Photos by Gerry Barker

As our ship, American Constellation, eases into Port Angeles harbor, it’s like we’re docking in a post card. Rising majestically on the horizon are the Olympic Mountains, framing the picturesque town below. It’s easy to see why the Spanish explorer who discovered the area named the harbor, “The Port of Our Lady of the Angels,” which later became Port Angeles.

Port Angeles, framed by the Olympic Mountains

There’s much to see and do in this region, and as part of a 10-night, Grand Puget Sound cruise on American Cruise Lines, we’ll spend two days here. One day is devoted to seeing Butchart Gardens in Victoria, British Columbia. For the other, we are taking an excursion to Lake Crescent Lodge in Olympic National Park.

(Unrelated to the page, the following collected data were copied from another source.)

Machine-learning estimates, not calculations

[estimated HSE06] SiC, interstitial Ru in charge state +1, 3C: energy barrier for diffusion (excluding formation) = 2.42 eV
[ML-predicted HSE06] HfSiO4 [I41/amd], Ge on interstitial sites in charge state -2, zircon-type: kinetic barrier to long-range diffusion = 0.85 eV
[estimated r2SCAN] InP [F-43m], Pt migration by the interstitial mechanism, zinc-blende, charge 0: migration energy = 0.74 eV
[ML-predicted HSE06] β-Si3N4, Sc atom at an interstitial site, q = +1: migration energy = 0.44 eV
[estimated HSE06] GeO2 [P3121], migration of interstitial niobium, α-quartz, charge 0: migration barrier = 1.27 eV
[ML-predicted r2SCAN] GaP [F-43m], La(Ga) diffusing via V(Ga) with charge -3, zinc-blende: kinetic barrier to long-range diffusion = 2.5 eV
[ML-r2SCAN] Al2O3, interstitial Si atom, q = +2, θ-phase: kinetic barrier to long-range diffusion = 0.97 eV
[surrogate r2SCAN] WSe2 [P63/mmc], interstitially diffusing Fe in charge state 0, bulk 2H: migration barrier = 1.03 eV
[ML-predicted HSE06] C [Fd-3m], interstitially diffusing Zn carrying total charge 0, diamond-cubic: migration barrier = 2.4 eV
[ML-estimated r2SCAN] monoclinic HfO2, Ru_int in the +1 charge state: migration enthalpy = 3.14 eV
[ML-estimated r2SCAN] TaC [Fm-3m], In on Ta moving with a neighbouring V_Ta, rock-salt: migration barrier = 5.28 eV
[ML-HSE06] orthorhombic Si2N2O, +2 state of Co interstitial: hopping barrier for long-range diffusion = 0.44 eV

These calculated values have been blurred a little, so none is exact.

For the (Si_{Hf}–In_{Hf}) defect complex in m-hafnium oxide (remark: the host may rearrange around In_Hf–Si_Hf(+1)), the approximate PBE0 pair binding energy (energy cost of separating the pair) for In_{Hf}⁰ + Si_{Hf}⁺¹ → (In_{Hf}–Si_{Hf})⁺¹ is 0.80 eV.
With the approximate HSE06 hybrid DFT functional, the pair binding energy (energy cost of separating the pair) for neutral pair from neutral constituents for the (V_{N}–Be_{B}) defect complex in boron nitride (F-43m, #216) (remark: v_N can rearrange into a lower defect) works out to 6.5 eV.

If you love the outdoors, and the natural beauty you can find in America’s national parks, this is your kind of travel.

The park is about a 30-minute bus ride from Port Angeles, a city of some 20,000 (and the birthplace of legendary quarterback John Elway), which has evolved from a trading and whaling outpost to a tourism hub

Scientists have traced the formation of Lake Crescent to the last Ice Age, when glaciers carved a deep valley that filled with water. It is theorized a landslide some 8,000 years ago split the lake into two, forming Lake Crescent and nearby Lake Sutherland.

As we approach Lake Crescent Lodge, the lake shines like a jewel, surrounded by mountains and pine forests. It’s a bright and sunny day, and the lake’s waters glisten with iridescent colors. We learn from our tour guide, Rick, that due to the water’s low nitrogen levels, it is clear to over 60 feet, and is officially over 600 feet at its deepest (although one report placed it at over 1,000 feet). It became part of Olympic National Park in 1938.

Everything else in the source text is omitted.